With qgroups involved, I really can't say for certain, as I've never
done much with them myself, but based on my understanding of how it all
works, I would expect multiple subvolumes with a small number of
snapshots each to not have as many performance issues as a single
subvolume with the same total number of snapshots.
Glad to hear that. That was my expectation as well.
BTRFS in general works fine at that scale, dependent of course on the
level of concurrent access you need to support. Each tree update needs
to lock a bunch of things in the tree itself, and having large numbers
of clients writing to the same set of files concurrently can cause lock
contention issues because of this, especially if all of them are calling
fsync() or fdatasync() regularly. These issues can be mitigated by
segregating workloads into their own subvolumes (each subvolume is a
mostly independent filesystem tree), but it sounds like you're already
doing that, so I don't think that would be an issue for you.
Hmm...I'll think harder about this.

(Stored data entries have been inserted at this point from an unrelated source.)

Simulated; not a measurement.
{"formula": "Pd13Al2", "space_group": "P-1", "property": "orbital make-up of the electronic states", "method": {"name": "r²SCAN, with Löwdin's projections of the states", "program": "our DFT code", "known_error": "In our tests on 61 crystals, our DFT code and VASP agreed within 0.05 eV on a centre and 1 point on a share nine times in ten, but another choice of orbitals often changes a share by 10 to 60% of itself, and typically moves a centre by 0.1 eV, or by 0.3 for an early metal's d and 0.7 for a metal's p."}, "notes": ["Our DFT code projects the states on free atoms' orbitals, made orthogonal by Löwdin's method, and our own script averages over energy, so counts and shares are approximate.", "A shell's centre is the mean energy of the middle 80% of its filled states, over all its element's atoms, and its marks are the means around their 10% and 90% points. Its count includes its share of the bonds, so a formally empty shell has one too.", "Energies are from the Fermi level, and states are counted down to −12 eV, or −17 for Al 3p. A shell may have gaps between its marks, so its centre is a mean and needn't be a level. Weight in a distant band can pull a mark far out, and the centre too.", "Densities of states are of both spins, and are converged to about 5%, except beside narrow peaks and in dips. Those at the Fermi level are averaged over about 0.1 eV, so beside a steep edge they take in its tail.", "The rest of the states lies in shells that aren't named, such as most elements' outer s, or in no orbital, as between the atoms. Most metals' empty p shells aren't projected on, so their neighbours' counts and shares take in part of that weight."], "values": {"filled_shells": {"Pd 4d": {"electrons_per_atom": 9.3, "centre_eV": -2.6, "lower_mark_eV": -4.7, "upper_mark_eV": -0.6}, "Al 3p": {"electrons_per_atom": 1.9, "centre_eV": -3.87, "lower_mark_eV": -5.7, "upper_mark_eV": -1.2}}, "states_at_the_fermi_level_per_eV_per_atom": 1.06, "mean_states_per_eV_per_atom_in_ranges_from_the_fermi_level": {"−1.5 to 0 eV": 1.59, "−0.3 to 0 eV": 1.48, "0 to 0.3 eV": 0.56, "0 to 1.5 eV": 0.36}, "shares_at_the_fermi_level_percent": {"Pd 4d": 92, "Al 3p": 2, "the rest": 6}, "states_at_the_fermi_level_per_eV_per_atom_of_its_element": {"Pd 4d": 1.12, "Al 3p": 0.15}}, "structure": {"cell": {"a": 6.007, "b": 6.241, "c": 6.751, "alpha": 67.96, "beta": 70.14, "gamma": 83.78}, "sites": [["Pd", "1a", 0, 0, 0], ["Pd", "2i", 0.0669, 0.7306, 0.4004], ["Pd", "2i", 0.1868, 0.2178, 0.1871], ["Pd", "2i", 0.267, 0.9357, 0.5934], ["Pd", "2i", 0.3186, 0.6639, 0.9962], ["Pd", "2i", 0.4045, 0.4019, 0.3943], ["Pd", "2i", 0.4622, 0.1362, 0.8019], ["Al", "2i", 0.1449, 0.466, 0.7806]], "relaxed_in": "r²SCAN", "starting_structure": "a calculated one from the Alexandria database"}, "ground_state": {"method": "r²SCAN", "program": "our DFT code", "energy_above_hull_meV_per_atom": 19, "magnetic_order": "none"}, "notes_on_the_results": {"notes": ["Within 1.5 eV of the Fermi level the density of states, per eV and atom and averaged over about 0.1 eV, is highest (1.76) at −1.30 eV. Within 1.5 eV of the Fermi level it is lowest (0.29) at +1.05 eV."]}, "run_times": {"this_property": ["Our DFT code, r²SCAN single point with density of states (15 atoms, 252 k-points, 1,584-point k-mesh for the density of states): 2.3 min on 16 vCPUs (AMD EPYC)."]}}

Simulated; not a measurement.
{"formula": "NaAgTeSe3", "space_group": "P2_1/m", "property": "electric field gradients and quadrupole couplings", "method": {"name": "r²SCAN+rVV10", "program": "dft", "known_error": "In our tests on 74 crystals, 83 quadrupole couplings of various elements lay typically 10% from the measured ones, and within 25% four times in five, though small ones can be far off."}, "notes": ["The gradients are for atoms at rest. Vzz is the tensor's principal value of largest size. A coupling is the size of eQVzz/h, for the isotope's tabulated quadrupole moment Q (Stone, IAEA, INDC(NDS)-0833, 2021). A site's number counts its element's sites in the structure's order.", "Spin–orbit coupling is left out, which can move the gradients at and beside Te. In our tests it moved some heavy elements' by next to nothing, and Bi's in Bi₂Se₃ by over half.", "The remaining notes are on the crystal's structure and ground state.", "r²SCAN+rVV10 puts Cu's and Ag's filled d levels too high, so such a compound's gap is typically 0.6 to 1.1 eV too narrow, and can close."], "caution": "Some of these results are doubtful; see the notes after them.", "structure": {"cell": {"a": 7.357, "b": 4.072, "c": 10.696, "beta": 103.07}, "sites": [["Na", "2e", 0.1399, 0.25, 0.1607], ["Ag", "2e", 0.8806, 0.25, 0.4451], ["Te", "2e", 0.3618, 0.25, 0.8287], ["Se", "2e", 0.0034, 0.25, 0.6982], ["Se", "2e", 0.5262, 0.25, 0.318], ["Se", "2e", 0.7392, 0.25, 0.0097]], "relaxed_in": "r²SCAN+rVV10", "starting_structure": "a calculated one from the Alexandria database"}, "values": {"sites": {"Na": {"Vzz_1e21_V_per_m2": 0.25, "asymmetry": 0.95, "Vzz_axis": "at 74° to its shortest bond (to Se)", "isotope": "23Na", "quadrupole_coupling_size_MHz": 0.626, "highest_NQR_line_MHz": 0.357}, "Ag": {"Vzz_1e21_V_per_m2": -3.31, "asymmetry": 0.18}, "Te": {"Vzz_1e21_V_per_m2": -7.04, "asymmetry": 0.3}, "Se1": {"Vzz_1e21_V_per_m2": 32.2, "asymmetry": 0.55}, "Se2": {"Vzz_1e21_V_per_m2": -24.5, "asymmetry": 0.29}, "Se3": {"Vzz_1e21_V_per_m2": -8.23, "asymmetry": 0.03}}}, "ground_state": {"method": "r²SCAN+rVV10", "program": "dft", "energy_above_hull_meV_per_atom": 64, "magnetic_order": "none"}, "notes_on_the_results": {"notes": ["Where the asymmetry is near 1, Vzz's sign and axis say little."]}, "run_times": {"this_property": ["r²SCAN+rVV10 single point with electric field gradients (12 atoms, 120 k-points): 14 s on 16 vCPUs (Intel Xeon)."]}}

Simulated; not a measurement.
{"formula": "Cu10Mn2Sb4S13", "space_group": "I-42m", "property": "altermagnetism and spin splitting", "method": {"name": "r²SCAN", "program": "dft", "known_error": "Its classing of a given order agreed with a second analysis for all 137 antiferromagnets in our tests, and r²SCAN overstated the largest splitting by 40% in the one metal that we set against photoemission (Yang et al., arXiv:2405.12575)."}, "notes": ["The remaining notes are on the crystal's structure and ground state.", "r²SCAN can choose the wrong magnetic order, or give one to a crystal that really has none."], "caution": "The crystal's structure or ground state is in some doubt; see the notes after the results.", "values": {"is_altermagnet": true, "largest_spin_moment_within_a_sphere_μB": 4.05, "wave_type": "d", "mean_splitting_in_the_top_1_eV_of_filled_states_eV": 0.015, "mean_splitting_in_the_bottom_1_eV_of_empty_states_eV": 0.052, "largest_splitting_in_those_filled_states_eV": 0.096, "is_clearly_below_other_sorts_of_order": true, "best_other_order_less_best_altermagnet_meV_per_magnetic_atom": 8.2}, "structure": {"cell": {"a": 10.282, "c": 10.609}, "sites": [["Cu", "4d", 0, 0.5, 0.25], ["Cu", "8f", 0.2226, 0, 0], ["Cu", "8g", 0.2558, 0, 0.5], ["Mn", "4e", 0, 0, 0.2252], ["Sb", "8i", 0.228, 0.228, 0.2394], ["S", "2a", 0, 0, 0], ["S", "8i", 0.1218, 0.1218, 0.6281], ["S", "16j", 0.1125, 0.3642, 0.8836]], "relaxed_in": "r²SCAN", "starting_structure": "a calculated one from the Materials Project"}, "ground_state": {"method": "r²SCAN", "program": "dft", "energy_above_hull_meV_per_atom": 47, "magnetic_order": "antiferromagnetic"}, "notes_on_the_results": {"notes": ["In the calculated order, spins are opposed in all of the Mn–Mn pairs at 4.78 Å and in all at 5.83 Å. The real crystal's pattern can be another.", "It is an altermagnet, of d-wave type. No translation or inversion takes one spin's atoms to the other's, but a fourfold rotoinversion does. So the two spins' bands are split, with a sign that changes across two surfaces through Γ. Of the orders that were searched, the best that isn't an altermagnet lies 8.2 meV per Mn higher. That compares the best order of each sort on the structure and k-points of the search's rougher runs, and so leaves out what each gains by relaxing. An order that alternates from cell to cell is no altermagnet. For each of the 3 distinct ways to double the cell, the one that is most like this order was also run, with no atom moved from this order's own relaxed structure. The lowest of those, which alternates across the (101) planes, lies 8.5 meV per Mn higher. The energy that is given for the best other order counts the lowest of the doubled cells too.", "The splittings leave out spin–orbit coupling, and are between each band and the same band of the other spin at its k-point. A mean splitting is over a mesh of 251 k-points that is skewed to keep off the planes where symmetry allows no splitting. The largest splitting found in the top 1 eV of the filled states is 0.096 eV, between −0.70 and −0.60 eV from the valence top, at a point near k = (0.25, 0.25, 0). Bands are paired in order of energy, which understates a splitting where they cross. Here k is in the reciprocal axes of the conventional cell.", "The remaining notes are on the crystal's structure and ground state.", "Without a U, the gap in r²SCAN of a compound with moments on an open d shell can be several times too narrow."]}, "run_times": {"this_property": ["r²SCAN single point with band energies (29 atoms, 72 k-points, bands at 125 k-points, spin-polarised): 3.3 min on 16 vCPUs (AMD EPYC).", "r²SCAN single point, 4 runs (spin-polarised): from 36 s (29 atoms, 32 k-points) to 61 s (58 atoms, 16 k-points) on 16 vCPUs, summing to 3.2 min.", "Together these used 1.7 vCPU-hours."]}}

There is potential for us to
artificially divide access to files across subvolumes automatically
because of the way we are using BTRFS as a backing store for our
parallel file system. So far even with around 1000 threads across about
10 machines accessing BTRFS via our parallel filesystem over the wire
we've not seen issues, but if we do I have some ways out I've not
explored yet. Thanks!
Now, there are some other odd theoretical cases that may cause issues
when dealing with really big filesystems, but they're either really
specific edge cases (for example, starting with a really small
filesystem and gradually scaling it up in size as it gets full) or
happen at scales far larger than what you're talking about (on the order
of at least double digit petabyte scale).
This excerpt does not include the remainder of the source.